Maybe the reporter for The New York Times didn’t understand what he was saying; had never seen any of his shorts; had never used him as a source. The Los Angeles Times reporter sat in the corner laughing at their contempt, listening to the New York reporters mumble out loud, “A talking duck; a talking duck!” She remained in place listening, chuckling to herself, Give me a break, I have seen worse on the streets of New York … give me a frickin’ break buddy! Donald was her favorite. Didn’t I say that?
Those New Yorkers actually did a “fairly” (with contemptible air-quotes around “fairly”) good job in their reporting, biases notwithstanding. Their story accurately reported the support of “several high-profile Hollywood figures, including Ava DuVernay, who directed A Wrinkle in Time, which is to be released by Disney on March 9. Saluting the film journalists standing up for one another, Ms. DuVernay wrote on Twitter on Monday: ‘Standing with you.’”
What did those contemptuous reporters leave out? They never mentioned the flying and attacking emojis. They omitted references to the sputum which floated through the air like sputum initially before magically converting to block letters; letters which came out of nicey-nice Daisy’s mouth. There was no mentioned of Cruella de Vil’s retirement and her now being a lawyer. Disney never told us any of this, still playing the same films over and over again. No mentioned of de Vil’s presentation (arrogant, rude, devious, cutting, and unbecoming of the profession). Sure she looked marvelous (hair, skin tone, voice was the same, never aging not one day). It seems to me – since I have plum fallen off the wagon with this musing – that none of her physical attributes should have mattered. The reporting should have reported her role; she started the charge of the tyranny of the majority. Those reporters probably didn’t trust the public knowledge of the term, tyranny of the majority and the persistent historical comfort in silencing the minority view.

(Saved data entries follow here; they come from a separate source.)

Computed values

crystal & symmetry & method & result \\
\hline
intermetallic Ni$_{2}$Ir & C2/m & r2SCAN meta-GGA & density of electronic states at ε$_{F}$ 1.16 per eV per atom \\
CeNdO$_{2}$Cl$_{2}$ & P4mm & r²SCAN+U & cell volume per atom 18.9 A^3/atom \\
HfTiN$_{2}$ (hafnium titanium nitride) & P6$_{3}$/mmc & r2SCAN meta-GGA & nearest-neighbour Hf–N distance 2.19 Å; nearest-neighbour Ti–N distance 2.21 Å \\
Ni5InAl4 & P4/mmm & r2SCAN meta-GGA & shear modulus G 71.2 GPa; Young's modulus 187 GPa; Poisson's ratio (μ) 0.31; density 6.91 g cm⁻³; hydrostatic bulk modulus 166 GPa; universal anisotropy index (5G_V/G$_{R}$ + K$_{V}$/K$_{R}$ − 6) 1.6 \\
K$_{2}$U$_{3}$O$_{8}$(TeO$_{3}$)$_{2}$ & P$\bar{1}$ & r2SCAN meta-GGA & incompressibility 34 GPa \\
Cs$_{2}$ThPo$_{3}$ & C2/m & r²SCAN+rVV10 & cell volume per atom 47.6 A^3/atom \\
intermetallic La$_{2}$ScPd$_{4}$Sn$_{3}$ & P$\bar{4}$m2 & r2SCAN meta-GGA & zz component of the La electric-field-gradient tensor in its principal axis system 5.74 ×10²¹ V/m²; asymmetry parameter of the electric field gradient at La 0.14; magnitude of the La quadrupole coupling constant 28.6 MHz; highest NQR transition frequency for La 6.11 MHz; zz component of the Sc electric-field-gradient tensor in its principal axis system 4.14 ×10²¹ V/m²; asymmetry parameter of the electric field gradient at Sc 0.00 \\
CsCu$_{3}$MnSe$_{4}$ (cesium copper manganese selenide) & P2$_{1}$/m & r2SCAN meta-GGA & plasma energy 1.00 eV; Fermi velocity v$_{F}$ (rms) 1.75 ×10⁵ m/s; ρ·λ 97.2 ×10⁻¹⁶ Ω m²; plasma frequency along the direction where it is lowest 0.60 eV; Drude plasma energy (maximum over directions) 1.33 eV; ρλ product along the best axis 61.5 ×10⁻¹⁶ Ω m² \\
La$_{2}$Cu$_{4}$AgGe$_{3}$ (lanthanum copper silver germanide) & P$\bar{4}$m2 & r2SCAN meta-GGA & mean Bader atomic volume of lanthanum 21.7 Å3; mean Bader atomic volume of copper 15.0 Å3; mean Bader atomic volume of silver 19.3 Å3; mean Bader atomic volume of germanium 20.4 Å3 \\
Tm$_{2}$MgSe$_{4}$ (thulium magnesium selenide) & Fd$\bar{3}$m & r²SCAN+rVV10 & zz component of the Mg electric-field-gradient tensor in its principal axis system 0.00 ×10²¹ V/m²; zz component of the Se electric-field-gradient tensor in its principal axis system 6.20 ×10²¹ V/m²; asymmetry parameter of the electric field gradient at Se 0.00 \\
Be$_{2}$AmSi$_{2}$O$_{7}$ & Pmn2$_{1}$ & r2SCAN meta-GGA & J$_{s}$ 0.64 T \\
CaAu$_{2}$S$_{2}$ (calcium gold sulfide) & I4$_{1}$/amd & r²SCAN + SOC & VB spin splitting 0.00 meV; k-linear spin-splitting coefficient of the valence band 0.00 eV Å; CB spin splitting 0.00 meV; spin-splitting strength α in the conduction band 0.00 eV Å \\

The sad unwarranted and belligerent conduct of Mr. Disney’s favorites was not placed in the historical record; laughing, snorting, carrying on worse than Donald did in a 1952 film-short entitled Donald Duck – Trick or Treat. Conduct worse than cartoonish, unreal. Moreover, those foreigners entering a foreign land failed to mention Donald speaking at the meeting, calling a huddle of the reporters afterwards in the hallway, leading the formal meeting two days later, as he did for the Park employees in 2015, encouraging the press organizations and assorted celebrities to collectively boycott the Los Angeles Times only policy. Seemingly those New Yorkers didn’t believe and didn’t believe their readers would believe. Now you know the truth.
Perhaps, not believing, they too were being duck-ist. Something we thought we were long past in our society. We’re better than that. Unfortunately in these times – this time – they were not.